Power cuts biggest cause of business disruption in the UK

Tom Sperrey, Managing Director of UPS Systems plc

Tom Sperrey, Managing Director of UPS Systems plc

According to Sungard Availability Services , power cuts were the single biggest cause of business disruption in 2011, with incidents in 2011 rising by 10% from the previous year. These results, represented in the table below, strongly indicate that the office workplace remains at most risk of power cut induced downtime, accounting for 80% of disruptions. Meanwhile, technology failure problems dropped by 25% – possibly due to the fact that most organisations now deploy virtualised and cloud solutions alongside physical recovery.

According to Keith Tilley, Managing Director of UK&I and executive vice president Europe for SunGard Availability Services, “The lack of improvement in the prevention of communication disruptions and the significant rise of power failures – a disproportionate 90% of them occurring in London – supports the argument that organisations are still not addressing some aspects of business continuity seriously enough.” 

Essentially, our grid power is becoming less reliable – especially in London, and businesses are not taking enough measures to protect themselves from power cuts and other sources of power failure.

Top cause of business disruption is power failure

Why is grid power becoming less reliable?

Demand for electricity is unlikely to diminish for as long as the population continues to grow. This means that each year, greater demand is put on the energy grid and sometimes it can’t cope.  Parliament reports indicate that buildings across England and Wales have experienced approximately 4.9 million planned and 96 million unplanned power interruptions over the past 5 years. 

The Olympics are being held in London this year, which will further increase the strain on the energy grid. Keith Tilley notes that:

“2012 will be a particularly difficult year for businesses as the Olympic Games will bring a huge influx of people into the capital.
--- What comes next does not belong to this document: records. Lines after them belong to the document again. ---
Simulation summary

Formula	Space group	System	Theory	Remark	Surface energy σ [J m-2]
L10 FeNi	P4/mmm	(110) surface, 5.2 Å film	PBEsol+SOC	-	2.74
zirconium osmium arsenide (ZrOsAs)	P$\bar{6}$2m	(10$\bar{1}$0) surface, 22.7-Å-thick slab	PET-OMAD-S (machine-learned potential)	-	2.19
MgZrIrAl	F-43m	(110) surface, 6.8 Å film	PET-MAD-S 1.6 (machine-learned potential)	-	1.30
La5PSb4	I4/mmm	(001) surface, 15.9 Å film	HSEsol	doubtful: it includes the strain energy of another functional's geometry	0.59
rubidium rhodium hydride (Rb$_3$RhH$_6$)	Fm$\bar{3}$m	(110) surface, 6.1-Å-thick slab	r2SCAN	-	0.33
Co-Ni compound Co$_3$Ni	R$\bar{3}$m	(11$\bar{2}$0) surface, 6.1-Å-thick slab	vdW-DF-C09	doubtful: it includes the strain energy of another functional's geometry	3.29
U-Ir-Sn compound UIrSn	P$\bar{6}$2m	(10$\bar{1}$0) surface, 12.6-Å-thick slab	PET-OMat-S (machine-learned potential)	-	1.23
Ti$_4$GaGeN$_2$ (11$\bar{2}$0) surface	P$\bar{6}$m2	7.5-Å-thick slab	vdW-DF3-opt1	doubtful: it includes the strain energy of another functional's geometry	2.30
Ta-Al compound Ta$_3$Al	Cmcm	(001) surface, 9.3-Å-thick slab	r2SCAN+SOC	-	2.46
Y-Sc-Ir compound YScIr	P$\bar{6}$2m	(10$\bar{1}$0) surface, 6.1-Å-thick slab	MACE-MPA-0 (machine-learned potential)	-	1.10
Pd-In compound Pd$_7$In	I4/mmm	(100) surface, 7.8-Å-thick slab	r2SCAN	-	1.61
Ga$_2$NP (010) surface	Cm	5.3-Å-thick slab	PBEsol	-	0.85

The resulting demand on the power grid and communication networks could have a potentially damaging impact across the UK, especially for those organisations that aren’t prepared.”

The cost of power cuts and business downtime

According to estimates, a single hour of downtime costs a small business an average of £800 and a large commercial organisation £8,500. These estimates are not inclusive of costs incurred by damaged IT equipment (an occasional side-effect of power cuts). The effects of a power cut on businesses can include:

  • Missed deadlines
  • Lack of customer communication via phone or email
  • Loss of unsaved data on PCs
  • Damage to sensitive IT equipment
  • No access to e-commerce websites
  • Interrupted (sometimes scrapped) production runs

While businesses have taken measures to guard against hardware failure, it seems that many businesses are still vulnerable to unplanned power cuts. To minimise downtime costs, businesses should have a standby power system in place so that when the power goes off an uninterruptible power supply (UPS) kicks in, keeping them online and open for business.